During these atrocities the Junta seem to have been panic-stricken, making no effort to exert an authority which never was so much needed. The Canon was not satisfied with this timid and unwilling acquiescence; he wished to involve them in the responsibility for these wholesale murders, or to bring them into discredit and danger by making them act in opposition to the wishes of the multitude whom he guided. With these views he commanded five Frenchmen to be led to the door of the hall wherein they held their sittings, and sent in a messenger to ask in his name for a written order to put them to death. The intention was readily understood, but the moment was not yet come for acting decisively against this merciless demagogue, and the Conde de Cervellon replied, “You have killed many Frenchmen without an order, and none can be wanted now.” Mr. Tupper went out to the assassins, and addressed them on behalf of the prisoners; he was struck at with a knife by one who called him a Frenchman himself; the blow was parried, voices were heard crying that he was an Englishman, and one man declared he would put to death the first person who should offer violence to the English consul. But any interposition for the miserable French was in vain; they were knocked down and stabbed, and their bodies were left upon the steps of the hall. There were still several Frenchmen concealed in the city, who were in danger every moment of being discovered and massacred. Mr.

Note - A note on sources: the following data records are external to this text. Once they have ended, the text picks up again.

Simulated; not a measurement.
{"formula": "CrMoTe4", "space_group": "P1", "property": "electric field gradients and quadrupole couplings", "method": {"name": "r²SCAN+rVV10", "program": "dft", "known_error": "In our tests on 74 crystals, none a known magnet or with a U, 83 quadrupole couplings lay typically 10% from the measured ones, but small ones can be far off, and in four salts with nearly degenerate d orbitals Fe's Mössbauer splittings were mostly 1.6 to 3 times too large."}, "notes": ["The gradients are for atoms at rest. Vzz is the tensor's principal value of largest size. A coupling is the size of eQVzz/h, for the isotope's tabulated quadrupole moment Q (Stone, IAEA, INDC(NDS)-0833, 2021). A site's number counts its element's sites in the structure's order.", "Spin–orbit coupling is left out, which can move the gradients at and beside Te. In our tests it moved some heavy elements' by next to nothing, and Bi's in Bi₂Se₃ by over half.", "The gradients are those of the magnetic state, whose order, uneven filling of the orbitals or slight distortion can give a site a gradient or an asymmetry that the structure's symmetry forbids. Where it makes a site's atoms differ, the largest is given. An NQR line leaves out the hyperfine field of that order, which would split it.", "The remaining notes are on the crystal's structure and ground state.", "r²SCAN+rVV10 can give a metal moments that are too large, or that the real one lacks, and can choose the wrong order."], "caution": "Some of these results are doubtful; see the notes after them.", "structure": {"cell": {"a": 7.54, "b": 9.137, "c": 9.824, "alpha": 77.99, "beta": 83.17, "gamma": 71.49}, "sites": [["Cr", "1a", 0, 0, 0], ["Cr", "1a", 0.2376, 0.7572, 0.7592], ["Cr", "1a", 0.4896, 0.495, 0.5042], ["Cr", "1a", 0.7379, 0.2539, 0.2549], ["Mo", "1a", 0.1401, 0.8368, 0.4035], ["Mo", "1a", 0.3828, 0.587, 0.1732], ["Mo", "1a", 0.6155, 0.3683, 0.9328], ["Mo", "1a", 0.9162, 0.0606, 0.6452], ["Te", "1a", 0.0597, 0.1587, 0.3928], ["Te", "1a", 0.066, 0.6914, 0.0129], ["Te", "1a", 0.1603, 0.5328, 0.3994], ["Te", "1a", 0.2134, 0.0581, 0.7641], ["Te", "1a", 0.3101, 0.4509, 0.7595], ["Te", "1a", 0.3139, 0.9095, 0.1498], ["Te", "1a", 0.4063, 0.289, 0.1514], ["Te", "1a", 0.4641, 0.79, 0.5275], ["Te", "1a", 0.5506, 0.6773, 0.9055], ["Te", "1a", 0.5753, 0.1818, 0.5075], ["Te", "1a", 0.6759, 0.0649, 0.88], ["Te", "1a", 0.7087, 0.5525, 0.2739], ["Te", "1a", 0.7909, 0.3874, 0.6619], ["Te", "1a", 0.8161, 0.9441, 0.2495], ["Te", "1a", 0.9175, 0.7748, 0.6434], ["Te", "1a", 0.9588, 0.3025, 0.0224]], "relaxed_in": "r²SCAN+rVV10", "starting_structure": "a calculated one from the Alexandria database"}, "values": {"sites": {"Cr1": {"Vzz_1e21_V_per_m2": -1.76, "asymmetry": 0.35, "Vzz_axis": "at 38° to its shortest bond (to Te)", "isotope": "53Cr", "quadrupole_coupling_size_MHz": 6.37, "highest_NQR_line_MHz": 3.25}, "Cr2": {"Vzz_1e21_V_per_m2": 1.39, "asymmetry": 0.89, "Vzz_axis": "at 85° to its shortest bond (to Te)", "isotope": "53Cr", "quadrupole_coupling_size_MHz": 5.04, "highest_NQR_line_MHz": 2.83}, "Cr3": {"Vzz_1e21_V_per_m2": -1.41, "asymmetry": 0.47, "Vzz_axis": "at 13° to its shortest bond (to Te)", "isotope": "53Cr", "quadrupole_coupling_size_MHz": 5.11, "highest_NQR_line_MHz": 2.65}, "Cr4": {"Vzz_1e21_V_per_m2": 1.59, "asymmetry": 0.98, "isotope": "53Cr", "quadrupole_coupling_size_MHz": 5.75, "highest_NQR_line_MHz": 3.3}, "Mo1": {"Vzz_1e21_V_per_m2": 6.35, "asymmetry": 0.49, "isotope": "95Mo", "quadrupole_coupling_size_MHz": 3.38, "highest_NQR_line_MHz": 0.972}, "Mo2": {"Vzz_1e21_V_per_m2": -5.73, "asymmetry": 0.82, "isotope": "95Mo", "quadrupole_coupling_size_MHz": 3.05, "highest_NQR_line_MHz": 0.831}, "Mo3": {"Vzz_1e21_V_per_m2": -3.41, "asymmetry": 0.83, "isotope": "95Mo", "quadrupole_coupling_size_MHz": 1.81, "highest_NQR_line_MHz": 0.493}, "Mo4": {"Vzz_1e21_V_per_m2": 3.91, "asymmetry": 0.83, "isotope": "95Mo", "quadrupole_coupling_size_MHz": 2.08, "highest_NQR_line_MHz": 0.566}, "Te1": {"Vzz_1e21_V_per_m2": 14.5, "asymmetry": 0.59}, "Te2": {"Vzz_1e21_V_per_m2": -11.3, "asymmetry": 0.78}, "Te3": {"Vzz_1e21_V_per_m2": -16.8, "asymmetry": 0.6}, "Te4": {"Vzz_1e21_V_per_m2": -17.6, "asymmetry": 0.65}, "Te5": {"Vzz_1e21_V_per_m2": 12.6, "asymmetry": 0.83}, "Te6": {"Vzz_1e21_V_per_m2": 22.0, "asymmetry": 0.43}, "Te7": {"Vzz_1e21_V_per_m2": -19.7, "asymmetry": 0.31}, "Te8": {"Vzz_1e21_V_per_m2": -8.29, "asymmetry": 0.83}, "Te9": {"Vzz_1e21_V_per_m2": 21.7, "asymmetry": 0.46}, "Te10": {"Vzz_1e21_V_per_m2": 12.4, "asymmetry": 0.85}, "Te11": {"Vzz_1e21_V_per_m2": 11.4, "asymmetry": 0.91}, "Te12": {"Vzz_1e21_V_per_m2": -16.8, "asymmetry": 0.63}, "Te13": {"Vzz_1e21_V_per_m2": 5.87, "asymmetry": 0.45}, "Te14": {"Vzz_1e21_V_per_m2": 13.8, "asymmetry": 0.69}, "Te15": {"Vzz_1e21_V_per_m2": -20.2, "asymmetry": 0.12}, "Te16": {"Vzz_1e21_V_per_m2": -12.3, "asymmetry": 0.95}}}, "ground_state": {"method": "r²SCAN+rVV10", "program": "dft", "energy_above_hull_meV_per_atom": 103, "magnetic_order": "ferrimagnetic"}, "notes_on_the_results": {"notes": ["By Löwdin's projections, Cr1's d orbitals hold 4.97 electrons, and dxy + dx²−y² − (dxz + dyz)/2 − dz² is −0.04, with z along the axis of Vzz; Cr3's d orbitals hold 5.00 electrons, and dxy + dx²−y² − (dxz + dyz)/2 − dz² is −0.07, with z along the axis of Vzz; Cr4's d orbitals hold 5.01 electrons, and dxy + dx²−y² − (dxz + dyz)/2 − dz² is +0.05, with z along the axis of Vzz. These counts move charge from anions to cations, so they compare only between sites with like neighbours, and to about 0.03 electron. A positive imbalance makes Vzz more positive, but uneven p orbitals, which aren't counted, often outweigh it.", "At Mo1, Mo2, Mo3, Mo4, Te1, Te2, Te3, Te4, Te5, Te6, Te7, Te8, Te9, Te10, Te11, Te12, Te13, Te14, Te15 and Te16, a coarser mesh of k-points may change the gradient by up to a quarter, or by 0.04 × 10²¹ V/m² where it is small.", "Where the asymmetry is near 1, Vzz's sign and axis say little.", "The remaining notes are on the crystal's structure and ground state.", "The crystal's relaxation began in space group Cm with 6 atoms in the primitive cell, and didn't keep that symmetry.", "Another structure of this formula, one built by analogy in space group P-6m2, lies 26 meV per atom below the crystal."]}, "run_times": {"this_property": ["r²SCAN+rVV10 single point with electric field gradients (24 atoms, 324 k-points, spin-polarised): 23 min on 32 vCPUs (Intel Xeon).", "r²SCAN+rVV10 single point with electric field gradients (24 atoms, 175 k-points, spin-polarised): 16 min on 16 vCPUs (AMD EPYC).", "r²SCAN+rVV10 single point (24 atoms, 192 k-points, spin-polarised): 38 min on 16 vCPUs (Intel Xeon).", "Together these used 27 vCPU-hours."]}}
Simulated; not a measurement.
{"formula": "C16H24N2NiO14S2", "space_group": "P-1", "property": "orbital make-up of the electronic states", "method": {"name": "r²SCAN+rVV10, with Löwdin's projections of the states", "program": "our DFT code", "known_error": "In our tests on 61 crystals, our DFT code and VASP agreed within 0.05 eV on a centre and 1 point on a share nine times in ten, but another choice of orbitals often changes a share by 10 to 60% of itself, and typically moves a centre by 0.1 eV, or by 0.3 for an early metal's d and 0.7 for a metal's p."}, "notes": ["Our DFT code projects the states on free atoms' orbitals, made orthogonal by Löwdin's method, and our own script averages over energy, so counts and shares are approximate.", "A shell's centre is the mean energy of the middle 80% of its filled states, over all its element's atoms, and its marks are the means around their 10% and 90% points. Its count includes its share of the bonds, so a formally empty shell has one too.", "What a shell has below the lowest energy that is counted, as in the 2s bands of N, O and F, is left out, so its count can be short.", "Energies are from the valence-band top, and states are counted down to −12 eV. A shell may have gaps between its marks, so its centre is a mean and needn't be a level. Weight in a distant band can pull a mark far out, and the centre too.", "The shares of the highest filled and the lowest empty state are means over any states that are degenerate with them. Those within 0.3 eV can differ, since a flatter band nearby can outweigh that state.", "The rest of the states lies in shells that aren't named, such as most elements' outer s, or in no orbital, as between the atoms. Most metals' empty p shells aren't projected on, so their neighbours' counts and shares take in part of that weight.", "The remaining notes are on the crystal's structure and ground state.", "Without a U, the gap in r²SCAN+rVV10 of a compound with moments on an open d shell can be several times too narrow.", "r²SCAN+rVV10 can choose the wrong magnetic order, or give one to a crystal that really has none."], "caution": "The crystal's structure or ground state is in some doubt; see the notes after the results.", "structure": {"cell": {"a": 7.232, "b": 7.339, "c": 11.374, "alpha": 98.51, "beta": 98.05, "gamma": 110.3}, "sites": [["N", "2i", 0.1691, 0.7271, 0.3406], ["H", "2i", 0.03, 0.3344, 0.2988], ["H", "2i", 0.0533, 0.2568, 0.8659], ["H", "2i", 0.0951, 0.1331, 0.4437], ["H", "2i", 0.1876, 0.7649, 0.9397], ["H", "2i", 0.1968, 0.3811, 0.9857], ["H", "2i", 0.2623, 0.9471, 0.8794], ["H", "2i", 0.2011, 0.0573, 0.2231], ["H", "2i", 0.337, 0.0273, 0.1354], ["H", "2i", 0.3943, 0.8685, 0.5644], ["H", "2i", 0.3702, 0.5018, 0.2172], ["H", "2i", 0.4315, 0.4799, 0.8612], ["H", "2i", 0.4615, 0.6699, 0.7085], ["Ni", "1a", 0, 0, 0], ["C", "2i", 0.1243, 0.4049, 0.3884], ["C", "2i", 0.1608, 0.2938, 0.4696], ["C", "2i", 0.2104, 0.6121, 0.4242], ["C", "2i", 0.2845, 0.3865, 0.5855], ["C", "2i", 0.331, 0.7079, 0.539], ["C", "2i", 0.368, 0.5952, 0.6195], ["C", "2i", 0.4242, 0.7266, 0.112], ["C", "2i", 0.5008, 0.3939, 0.809], ["O", "2i", 0.0695, 0.6377, 0.2373], ["O", "2i", 0.139, 0.2437, 0.9358], ["O", "2i", 0.1403, 0.8545, 0.8977], ["O", "2i", 0.2323, 0.9103, 0.3728], ["O", "2i", 0.2391, 0.0922, 0.1486], ["O", "2i", 0.2894, 0.6283, 0.0194], ["O", "2i", 0.5031, 0.0868, 0.8556], ["S", "2i", 0.3231, 0.2269, 0.6759]], "relaxed_in": "r²SCAN+rVV10", "starting_structure": "a measured one from the Crystallography Open Database"}, "values": {"filled_shells": {"N 2p": {"electrons_per_atom": 1.9, "centre_eV": -8.59, "lower_mark_eV": -9.3, "upper_mark_eV": -6.6}, "H 1s": {"electrons_per_atom": 0.5, "centre_eV": -6.77, "lower_mark_eV": -9.7, "upper_mark_eV": -3.6}, "Ni 3d": {"electrons_per_atom": 8.2, "centre_eV": -1.07, "lower_mark_eV": -4.4, "upper_mark_eV": -0.2}, "C 2p": {"electrons_per_atom": 2.7, "centre_eV": -5.44, "lower_mark_eV": -9.9, "upper_mark_eV": -1.8}, "O 2p": {"electrons_per_atom": 4.8, "centre_eV": -4.38, "lower_mark_eV": -8.5, "upper_mark_eV": -1.6}, "S 3p": {"electrons_per_atom": 3.8, "centre_eV": -3.0, "lower_mark_eV": -6.9, "upper_mark_eV": -0.3}}, "shares_within_0.3_eV_of_the_valence_band_top_percent": {"Ni 3d": 52, "S 3p": 20, "O 2p": 13, "C 2p": 13, "H 1s": 1, "the rest": 1}, "shares_within_0.3_eV_of_the_conduction_band_bottom_percent": {"O 2p": 39, "C 2p": 27, "N 2p": 25, "S 3p": 5, "H 1s": 1, "the rest": 3}, "shares_of_the_highest_filled_state_percent": {"S 3p": 53, "C 2p": 34, "O 2p": 8, "H 1s": 3, "N 2p": 1, "the rest": 1}, "shares_of_the_lowest_empty_state_percent": {"O 2p": 40, "C 2p": 28, "N 2p": 25, "S 3p": 4, "H 1s": 1, "the rest": 3}, "other_spins_edge_below_the_valence_band_top_eV": 0.0, "other_spins_edge_above_the_conduction_band_bottom_eV": 0.0, "top_and_bottom_have_opposite_spins": false}, "ground_state": {"method": "r²SCAN+rVV10", "program": "our DFT code", "energy_above_hull_meV_per_atom": 260, "magnetic_order": "ferromagnetic", "kind_of_order_is_decided_in_this_method": false}, "notes_on_the_results": {"notes": ["The remaining notes are on the crystal's structure and ground state.", "Its volume ends 5% smaller than in the measured structure from which it began. The calculation leaves out thermal and zero-point expansion.", "The magnetic order is undecided, since the lowest states are too close to rank with confidence. The spins lie 7.2 Å or more apart and hardly couple, so they would be paramagnetic at all but the lowest temperatures."]}, "run_times": {"this_property": ["Our DFT code, r²SCAN+rVV10 single point with density of states (59 atoms, 48 k-points, 405-point k-mesh for the density of states, spin-polarised): 9.3 min on 16 vCPUs (AMD EPYC)."]}}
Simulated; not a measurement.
{"formula": "KSn2MoF8", "space_group": "P-1", "property": "refractive index and optical absorption", "method": {"name": "r²SCAN+U by independent particles, moved to HSE06's gap, without excitons, local fields, phonons or spin–orbit coupling", "program": "dft", "known_error": "We have no test on magnets, and in our tests on 54 other crystals with direct gaps over 1.2 eV, it missed the refractive index measured below the gap by 3% on average."}, "notes": ["In a magnet one shift for all transitions is crude, and those within an ion's own shell, which colour many such crystals, are missing.", "Spin–orbit coupling, which is left out, may change the gap and this spectrum.", "The onsets share the error of HSE06's gap. In our one test on a magnet of a 4d or 5d metal HSE06's gap was about 2 eV wider than the measured one, and in 44 magnetic insulators of 3d metals it missed by 0.7 eV on average.", "Coordinates of k are in the reciprocal axes of the conventional cell.", "The remaining notes are on the crystal's structure and ground state.", "The gap in r²SCAN+U may be too narrow, but a U on Mo or W can also open a gap in a crystal that is really a metal.", "r²SCAN+U can choose the wrong magnetic order, or give one to a crystal that really has none."], "caution": "The crystal's structure or ground state is in some doubt; see the notes after the results.", "structure": {"cell": {"a": 4.985, "b": 5.5, "c": 7.27, "alpha": 93.82, "beta": 86.62, "gamma": 86.28}, "sites": [["K", "1a", 0, 0, 0], ["Sn", "2i", 0.5, 0.5283, 0.736], ["Mo", "1b", 0, 0, 0.5], ["F", "2i", 0.1533, 0.7521, 0.2821], ["F", "2i", 0.311, 0.9356, 0.6684], ["F", "2i", 0.159, 0.2781, 0.3583], ["F", "2i", 0.4039, 0.2934, 0.0209]], "relaxed_in": "r²SCAN+U (U = 2.7 eV on Mo)", "starting_structure": "a calculated one from the Alexandria database"}, "values": {"refractive_index_at_long_wavelengths": 1.76, "electronic_permittivity": 3.1, "refractive_index_at_589_nm": 1.83, "refractive_index_at_589_nm_by_polarisation": {"at 32° from a": 1.71, "at 34° from b": 1.76, "nearly perpendicular to the ab plane": 2.0}, "birefringence_at_long_wavelengths": 0.208, "birefringence_at_589_nm": 0.29, "abbe_number": 15, "onset_of_direct_absorption_at_1_per_μm_eV": 3.66, "onset_above_band_gap_eV": 0.26, "onset_of_direct_absorption_at_10_per_μm_eV": 3.7, "direct_absorption_at_589_nm_per_μm": 0, "efficiency_of_an_ideal_solar_cell_0.5_μm_thick_by_direct_absorption_percent": 0.6}, "ground_state": {"method": "r²SCAN+U", "program": "dft", "energy_above_hull_meV_per_atom": 30, "magnetic_order": "ferromagnetic", "kind_of_order_is_decided_in_this_method": false}, "notes_on_the_results": {"notes": ["Every transition is moved up by 0.06 eV, which makes the least direct gap 3.66 eV, as in HSE06. The band gap in HSE06 is 3.40 eV, and without a phonon or the flip of a spin nothing is absorbed between the two.", "The transition across r²SCAN+U's least direct gap, at a point near k = (0.3, −0.22, 0.02), is allowed: its Kane energy 2|p|²/m is 1.46 eV, as a mean over polarisations.", "Some polarisation reaches 1 per μm at 3.66 eV, and at 4.11 eV all of them do, a spread of 0.45 eV. The first polarisation lies at 17° from c and the last at 20° from b, 89° apart.", "Up to 11 eV, the mean ε₂, smoothed by 0.1 eV, has peaks of 2.9 at 4.0 eV, 2.4 at 6.3 eV and 2.5 at 8.5 eV.", "The remaining notes are on the crystal's structure and ground state.", "The crystal's relaxation moved far from the starting structure.", "The magnetic order is undecided, since the lowest states are too close to rank with confidence.", "The gap depends on the order: in r²SCAN+U and on the same k-points, another state, with opposed spins and no net moment, has a gap that is 0.10 eV wider."]}, "run_times": {"this_property": ["HSE06 single point with band energies (12 atoms, 30 k-points, bands at 7 k-points, spin-polarised): 22 s on 16 vCPUs (Intel Xeon).", "PBEsol+U single point (12 atoms, 12 k-points, spin-polarised): 5 s on 4 vCPUs (Intel Xeon).", "HSE06 single point (12 atoms, 30 k-points, spin-polarised): 17 s on 16 vCPUs (Intel Xeon).", "r²SCAN+U single point with independent-particle optics (12 atoms, 216 k-points, 101 bands, k·p interpolation between the k-points, spin-polarised): 70 s on 16 vCPUs (Intel Xeon).", "r²SCAN+U single point with independent-particle optics (12 atoms, 216 k-points, 1 k-point for the optics, 28 empty bands, spin-polarised): 81 s on 16 vCPUs (Intel Xeon).", "Together these used 51 vCPU-minutes."]}}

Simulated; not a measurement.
{"formula": "TiVC", "space_group": "I-42d", "property": "optical response and colour of a metal", "method": {"name": "r²SCAN", "program": "dft", "known_error": "In our tests on 21 metals, its reflectance near 633 nm missed the measured one by 4 percentage points in the median, but by 19 to 28 in copper, TiN and AuAl₂, and in an earlier test by 38 in VN."}, "notes": ["The spectrum is that of independent particles, without local fields or spin–orbit coupling. The free electrons' damping isn't calculated, but taken as 0.1 eV. The transitions between bands are smeared by 0.1 eV, and their lifetimes, which would smooth peaks and dips, are left out.", "A reflectance is a flat surface's at normal incidence, and the colour is that of its mirror reflection in daylight. They and ε are means over polarisations. The film is free-standing and has that mean ε, and the sunlight is AM1.5G. The sphere is far smaller than the wavelength, and a value for a range is a mean over photon energy.", "The lowest plasmon is taken as the first energy at which ε₁ rises through zero with an ε₂ under 2, or under 5 if that zero is sharp. The strongest peak of energy loss can lie far higher. Over 8 eV ε₁ often grazes zero, so the plasmon can be many eV wide, and another zero could have counted. Its energy hasn't been tested against measurement."], "structure": {"cell": {"a": 6.899, "c": 6.049}, "sites": [["Ti", "8d", 0.0417, 0.25, 0.125], ["V", "8d", 0.4463, 0.25, 0.125], ["C", "8d", 0.7381, 0.25, 0.125]], "relaxed_in": "r²SCAN", "starting_structure": "a calculated one from the Alexandria database"}, "values": {"unscreened_plasma_energy_of_free_electrons_eV": 2.85, "least_unscreened_plasma_energy_over_polarisations_eV": 2.51, "polarisation_of_plasmon_and_onset": "along c", "lowest_plasmon_eV": 15.77, "interband_onset_eV": null, "reflectance_percent": {"450 nm": 48, "550 nm": 51, "633 nm": 52, "650 nm": 53}, "permittivity_at_633_nm": {"ε1": 1.9, "ε2": 21}, "interband_ε2": {"0.5 eV": 52, "0.75 eV": 35, "1 eV": 30, "1.25 eV": 27, "1.5 eV": 25, "2 eV": 20, "3 eV": 15, "5 eV": 7.6}, "colour_CIELAB": {"L*": 77, "a*": 0, "b*": 3, "C*": 3}, "sunlight_absorbed_by_an_opaque_piece_percent": 45, "daylight_through_a_10_nm_film_percent": 24, "width_of_hyperbolic_range_eV": 0.0, "absorption_of_a_small_sphere_in_water_um2_per_um3": {"400 to 700 nm": 14, "700 to 1350 nm": 5.2}, "mean_interband_ε2_from_800_to_2500_nm": 32}, "ground_state": {"method": "r²SCAN", "program": "dft", "energy_above_hull_meV_per_atom": 69, "magnetic_order": "none"}, "notes_on_the_results": {"notes": ["The free electrons' plasma energy is 2.85 eV (2.5 across c and 3.4 along c). The plasmon is given for light polarised along c, where the crystal conducts best. That polarisation's ε₁ first rises through zero at 1.31 eV, but with an ε₂ of 20 that is too damped to count as a plasmon. The lowest zero that is sharp, or has little loss, is the plasmon at 15.77 eV.", "Up to 8 eV, the mean ε₂ of the transitions between bands has a local peak of 12 at 6.2 eV. For light polarised along c, the ε₂ of the transitions between bands is already over 1 at 0.3 eV, the lowest energy that is looked at, so no onset is given. A clear window, in which it stays under 1 just above the plasmon, is looked for only where the plasmon lies under 5 eV.", "At 633 nm, depending on the polarisation, it reflects 55% across c and 47% along c, a contrast of 8 points.", "Between 0.5 and 5 eV, a small sphere of it in water absorbs with its most prominent peak at 4.64 eV, where its cross-section for each volume is 54 μm² per μm³ and ε is −1.0 + 8.5i for the polarisation that absorbs most. The sphere's plasmon needs ε₁ near −3.5 and a small ε₂.", "From 0.53 eV to 1.30 eV, ε₁ is negative for one polarisation and positive for another, and that is the widest of several such stretches. But to count as hyperbolic it has to be larger in size than ε₂ in both, and no such range is 0.05 eV wide. Within that stretch it comes nearest at 0.97 eV, where ε is 9.2 + 34i across c and −6.4 + 24i along c."]}, "run_times": {"this_property": ["r²SCAN single point with independent-particle optics (12 atoms, 8×8×8 k-mesh, 87 empty bands): 31 min on 4 vCPUs (AMD EPYC)."]}}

Tupper, when he found that all appeals to the humanity of the mob were unavailing, had recourse to a different method, and proposed to an assembly of ruffians, armed with the knives which they had already used in murder, and were eager to use again in the same service, that the survivors should be given up to him, that he might send them prisoners to England, promising in exchange for them a supply of arms and ammunition from Gibraltar. By this means their lives were preserved.

♦Punishment of the assassins.♦

The canon Calvo was now in that state of insanity which is sometimes produced by the possession of unlimited authority. He declared himself the supreme and only representative of King Ferdinand, and was about to issue orders for dismissing the Conde de Cervellon from his rank as Captain-general, dissolving the Junta, and putting the Archbishop to death. A sense of their own imminent danger then roused the Junta. They invited him to join them, and assist at their deliberations. He came, followed by a crowd of ruffians, who filled the avenues when he entered the hall: he demeaned himself insolently, and threatened the assembly till P. Rico, a Franciscan, one of the most active and intrepid in the national cause, rose and called their attention to a matter upon which the safety of the city depended; and then denounced the Canon as a traitor, and called upon the members immediately to arrest him. Calvo was confounded at this attack; ... when he recovered himself, he proposed to retire while the Junta were investigating his conduct; they well understood his intention, and voted that he should immediately be sent in irons to Majorca; and before the mob, who at his bidding would have massacred the Junta, knew that he had been accused, he was conducted secretly under a strong guard to the mole, put in chains, and embarked for that island. The Junta then acted with vigour and severity: they seized about two hundred of the assassins, had them strangled in prison, and exposed their bodies upon a scaffold. The Canon was afterwards brought back and suffered the same deserved fate. What confession he made was not known; he would not permit ♦Sir J. Carr’s Travels, p. 255–266.♦ the priest to reveal it, farther than an acknowledgement that God and his crimes had brought him to that end.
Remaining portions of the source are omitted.